Things to Avoid While Purchasing a Home

With the thrill that comes with an accepted offer and a "yes" from the lender, some homebuyers make the error of carrying their enthusiasm straight to the mall or appliance store. Until closing, there still remain some hurdles to jump. Here are some things to avoid before closing to be sure the transaction goes smoothly.

Don't buy luxury items. You may be itching to turn your new kitchen into a showplace, or celebrate your new dream home, but stay away from major purchases like furniture, jewelry, appliances, or vacations until closing. You may send up red flags with your lender if you purchase your furniture on your credit cards in the middle of your loan process. Using cash to purchase expensive items can also be a problem: most lending institutions look at your available cash when approving your mortgage loan.

Don't look for a new career. Your recent job history should show consistency. Getting a new career before you apply for a mortgage may not get in the way of your approval at all. But in some cases, changing careers during the loan application process might raise concern and hinder your application.

Don't take your accounts to a new bank or move around your finances. While your lender reviews your loan package, you will likely be asked to provide bank statements for the last few months for your checking accounts, savings accounts, money market accounts and other liquid assets. To avoid potential fraud, most loans need thorough paperwork to verify the source of all funds. No matter the reason, changing banks or moving funds from one account to another may raise a red flag with the lender and slow down your application process.
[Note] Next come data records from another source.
Learned estimates of DFT results for materials that may not exist

R3̄ SbI₃(0001) on top of I4/mmm Sr₃Ti₂O₇(001) | ML-r2SCAN+rVV10 with HSE06 band edges | Ev(SbI₃) - Ev(Sr₃Ti₂O₇) -1.11 eV
ScGa–AlGaN₂(0001̄) interface | ML-r2SCAN with HSE06 band edges (remark: this method failed a lab check) | Schottky barrier to the conduction band 1.68 eV
film of Hf₀.₇Al₀.₃O₁.₁₃N₀.₄₈ on 4H-SiC | ML-r2SCAN with hybrid band edges (remark: a learned potential made the glass; this method failed a lab check) | conduction-edge offset (Hf₀.₇Al₀.₃O₁.₁₃N₀.₄₈ relative to 4H-SiC) 0.35 eV
TiIr3 on AlGaN2(10-10) | ML-r2SCAN with HSE06 band edges (remark: this method failed a lab check) | Schottky barrier to the conduction band 2.06 eV
Ga₃ZnSr₂ (I4/m) | ML-DFT-r2SCAN | plasma energy 3.16 eV
HfZr2B6 (R-3m), B migration by the vacancy mechanism, path: the easiest | ML-r2SCAN on a learned potential's paths | activation barrier for hopping 2.17 eV
SrSnTa2O7 (I-4m2) | ML-DFT-r2SCAN | mh* 1.14 m_0
Y₈Ac₄Ge₃Te₉ (Immm) | ML-r2SCAN+rVV10 | modulus of elasticity in shear 34.6 GPa
Ge4Se9 (Pca21), N on Se's site | ML-r2SCAN+rVV10 with HSE06 band edges (remark: further charges may be stable) | ε(0/−) − Ev 1.03 eV
Zn₃GeI₁₀Br₂ (C2/c) | ML-r2SCANh | predicted band gap Eg 2.25 eV
Co₄VTi₃ (P4/mmm) | ML-DFT-r2SCAN | predicted band gap Eg 0.00 eV
GaAg₃SrSe₄ (C2/m) | ML-DFT-HSE06 | static dielectric constant κ 14.9
In₂SrGe₂ (R3̄m) | ML-DFT-HSE06 | predicted band gap Eg 0.00 eV
amorphous Ni₀.₃₅Fe₀.₃₂P₀.₃₃ | ML-DFT-r2SCAN (remark: a learned potential made the glass) | density ρ 7.00 g/cm^3
Hg₂GeO₄ (Fddd), neutral missing oxygen atom, O-rich conditions | ML-r2SCAN+rVV10 | formation enthalpy 2.42 eV
In0.8125Ga0.1875As/In0.75Ga0.25As0.25P0.75 on In0.5Al0.5As(001) | ML-HSE06 + spin-orbit coupling (remark: this method failed a lab check) | Ev(In₀.₈₁₂₅Ga₀.₁₈₇₅As) - Ev(In₀.₇₅Ga₀.₂₅As₀.₂₅P₀.₇₅) 0.37 eV
Y₁₁Ga₉CuSi₃Pt₃ (R3̄m) | ML-DFT-r2SCAN | plasma energy 2.17 eV
Li4Ca4Sb3As (Pnma), (010) surface | ML-r2SCAN+rVV10 | E_surf 0.88 J m⁻²
GaRb₂F₅ (P4/mmm) | ML-DFT-r2SCAN | predicted band gap Eg 6.42 eV
AlSb/GaAs0.3125Sb0.6875 on GaSb(001) | ML-HSE06 + spin-orbit coupling (remark: this method failed a lab check) | Ev(AlSb) - Ev(GaAs₀.₃₁₂₅Sb₀.₆₈₇₅) -0.40 eV
CeNiAl3 (I4mm), Al migration by the vacancy mechanism, path: the easiest | ML-r2SCAN on a learned potential's paths | activation barrier for hopping 0.63 eV
amorphous aluminum tin yttrium oxynitride (Sn/(Al+Sn+Y) = 0.41, Y/(Al+Sn+Y) = 0.11, N/(N+O) = 0.41) | ML-r2SCAN+rVV10 (remark: a learned potential made the glass) | energy of formation -1.92 eV per atom
Li₂CsI₃ (Cmcm) | ML-r2SCAN+rVV10 | electron effective mass m* 0.43 m_0
Ti (Pm3̄n), single silicon impurity atom | ML-DFT-r2SCAN | enthalpy of dissolution of the solute from its elemental form -1.58 eV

Don't give money directly to your seller (generally in the case of of "for sale by owner") for earnest money. As a rule, your good faith money is yours, not the seller's up until the sale is final. Although some individual sellers may not know this, any good faith money should be applied to the buyer's closing expenses. An attorney or other type of neutral party can hold onto your funds, or you may put them temporarily into a trust account until you close. The purchase contract should dictate who keeps the deposit if the transaction falls through.